■ Work item
When the string "mass" is part of a line below, that line should be copied.
** Opening Records for processing block **
Computed values

We ran PBE on Sn4SiC3 (P3m1) (remark: doubtful: it includes the strain energy of another functional's geometry) and found that its formation energy is 1.08 eV/atom.
We ran PBE on ordered Sn<sub>0.125</sub>Ge<sub>0.625</sub>Si<sub>0.25</sub> (R3m) (remark: doubtful) and found that its density of states within about 0.2 eV of the Fermi energy is 0.027 states/eV per atom.
We ran PET-OMAD-S (machine-learned potential) on Ru<sub>5</sub>Pt (P-6m2) and found that its formation energy is 0.02 eV/atom.
When TaWC (C2/m) is calculated with MACE-MPA-0 (machine-learned potential), the lowest zone-centre optic mode frequency (negative when imaginary) is 93.44 cm-1.
When Cu<sub>4</sub>SnP<sub>10</sub> (R3m) is calculated with HSEsol, the calculated smallest direct gap is 1.415 eV.
We ran GFN1-xTB (tight binding) on Ge3Sn (P-3m1) (+1.6% biaxial strain in the (0001) plane) and found that its ΔE vs. the undeformed cell is 3.900 meV per atom and its mean in-plane stress (negative in compression) is 1.542 GPa.
We ran PET-OMat-S (machine-learned potential) on NiCu<sub>3</sub>Al<sub>4</sub> (P4/mmm) and found that its mean atomic volume is 12.9 Å^3/atom.
We ran GW (G0W0@PBEsol) on HfTi3O8 (P2/m) (-1.5% biaxial strain in the (001) plane) and found that its calculated band-gap energy is 3.56 eV.
We ran PBEsol on Cd4SeTe3 (P3m1) (+2% biaxial strain in the (0001) plane, other dimensions held) and found that its calculated band-gap energy is 0.30 eV.
We ran SevenNet-l3i5 (machine-learned potential) on V<sub>2</sub>TaMoO<sub>8</sub> (Cmmm) (-1.5% uniaxial strain along [100]) and found that its ΔE vs. the undeformed cell is 0.998 meV per atom and its axial stress under uniaxial loading (tensile positive) is -3.165 GPa.
When MnP-type NiGe is calculated with PBE, the length of lattice vector a is 5.407 Å, the b-axis lattice constant is 3.477 Å, the c is 5.828 Å, the crystal density is 7.962 g/cm^3, the nearest-neighbor distance averaged over all atoms is 2.353 Å and the minimum first-shell distance around Ni is 2.353 Å. When it is measured, a = 5.4, b = 3.45, c = 5.85 Å (powder, X-ray diffraction, on the paper's own axes).
When Ba<sub>2</sub>BiIrO<sub>6</sub> (Fm-3m) is calculated with PBEsol, the crystal density is 8.457 g/cm^3, the nearest-neighbor distance averaged over all atoms is 2.199 Å, the length of lattice vector a is 8.463 Å and the mean distance d<sub>avg</sub> of the 6 nearest atoms from the Bi site is 2.271 Å. Experiment gives it a = 8.518 Å (cubic rock-salt-ordered double perovskite, 500 K).
When Zr<sub>2</sub>TiN<sub>3</sub> (P-3m1) is calculated with PBE, the density of states within about 0.2 eV of the Fermi energy is 0.343 states/eV per atom.
When ScN (P6<sub>3</sub>mc) (on the lattice of InN) is calculated with PET-MAD-S 1.6 (machine-learned potential), the bulk modulus B<sub>0</sub> is 99 GPa. In the lab, ScN (Fm-3m) shows a bulk modulus of 221 GPa (powder, synchrotron XRD in a diamond anvil cell to 53.9 GPa).
When Mn<sub>5</sub>Pt<sub>2</sub>Pd<sub>3</sub> (P2/m) (+3.6% biaxial strain in the (010) plane) is calculated with PBE, the mean atomic volume is 15.8 Å^3/atom.
When TaPtSe<sub>4</sub> (P2/m) is calculated with PBE, the density of states within about 0.2 eV of the Fermi energy is 0.549 states/eV per atom.
When Co2AgAl2 (I4/mmm) is calculated with SevenNet-l3i5 (machine-learned potential) (remark: doubtful: it relaxed to a cell whose proportions differ from the given one's by over 8%), the mean atomic volume is 13.5 Å^3/atom.
We ran PET-MAD-S 1.6 (machine-learned potential) on AgGaOS (Pmm2) (-2.4% biaxial strain in the (010) plane) and found that its mean atomic volume is 16.8 Å^3/atom.
When ordered W<sub>0.5</sub>Mo<sub>0.5</sub>N (Pmm2) (-1.5% uniaxial strain along [100]) is calculated with LAK, the density of states within about 0.2 eV of the Fermi energy is 0.505 states/eV per atom and the Fermi-surface average of v<sub>F</sub> is 5.604 10⁵ m/s.
When wurtzite ZnO (P63mc) is calculated with SevenNet-l3i5 (machine-learned potential) (remark: without LO-TO splitting), the highest optical phonon frequency at Γ is 512 cm-1. Measurements on ZnO (P63mc) find a highest zone-centre phonon of 551.7 cm⁻¹ (single crystal, 10 K, inelastic neutron scattering).
We ran PBE on YCu (Pm-3m) and found that its mean atomic volume is 21.1 Å^3/atom.
When Sc<sub>2</sub>InAl<sub>3</sub>N<sub>6</sub> (C2/m) is calculated with PET-OMat-S (machine-learned potential), the bulk modulus B<sub>0</sub> is 136 GPa.
When cubic Cs<sub>2</sub>SnBr<sub>6</sub> is calculated with revPBE, the bulk modulus B<sub>0</sub> is 5 GPa. In the lab, it shows a bulk modulus of 11 GPa (powder, synchrotron X-ray diffraction to 20 GPa).
When ordered CuCl<sub>0.5</sub>Br<sub>0.5</sub> (R-3m) is calculated with GFN1-xTB (tight binding), the calculated band-gap energy is 1.25 eV.
When AsPTe<sub>3</sub> (C2/m) is calculated with optB88-vdW, the lowest zone-centre optic mode frequency (negative when imaginary) is 38.42 cm-1.
When m-HfO<sub>2</sub> (-2.25% biaxial strain in the (001) plane) is calculated with vdW-DF-cx, the electron band mass is 1.35 mₑ.
When C2MnO6 (P21/c) (biaxial ε_∥ = +2.4%, (001) plane) is calculated with PBE+D3(BJ), the magnetization M is 0.33 Bohr magnetons per atom.
When ordered Cd<sub>0.5</sub>Zn<sub>0.5</sub>S<sub>0.5</sub>Se<sub>0.5</sub> (Pmm2) is calculated with PBE, the calculated band-gap energy is 0.88 eV. As measured, Cd0.5Zn0.5S0.5Se0.5 (wurtzite, P63mc) has a band gap of 2.45 eV (film, 300 K, optical transmission).
We ran PBEsol on purple gold (AuAl<sub>2</sub>) (on the lattice of AuGa2) and found that its density of states within about 0.2 eV of the Fermi energy is 0.308 states/eV per atom, its Fermi-surface average of v<sub>F</sub> is 10.96 10⁵ m/s, its isotropic shear modulus μ (Hill approximation) is 40.03 GPa, its E<sub>Hill</sub> is 105.2 GPa, its C<sub>11</sub> is 131.2 GPa and its C<sub>12</sub> is 75.23 GPa.
We ran optB88-vdW on GeZrN<sub>2</sub> (R-3m) and found that its isotropic shear modulus μ (Hill approximation) is 96.17 GPa, its E<sub>Hill</sub> is 238.8 GPa, its C<sub>11</sub> is 307.2 GPa, its C<sub>12</sub> is 80.07 GPa and its C<sub>13</sub> is 75.53 GPa.
When Sc<sub>2</sub>Al<sub>3</sub>BN<sub>6</sub> (Cm) is calculated with r2SCAN, the orientationally averaged effective hole mass (harmonic average) is 2.663 mₑ.
We ran GFN1-xTB (tight binding) on Ga<sub>2</sub>AlAs<sub>3</sub> (C222<sub>1</sub>) and found that its mean atomic volume is 23.2 Å^3/atom.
** Closing Records for processing block **
■ Exercise result
When m-HfO<sub>2</sub> (-2.25% biaxial strain in the (001) plane) is calculated with vdW-DF-cx, the electron band mass is 1.35 mₑ.
When Sc<sub>2</sub>Al<sub>3</sub>BN<sub>6</sub> (Cm) is calculated with r2SCAN, the orientationally averaged effective hole mass (harmonic average) is 2.663 mₑ.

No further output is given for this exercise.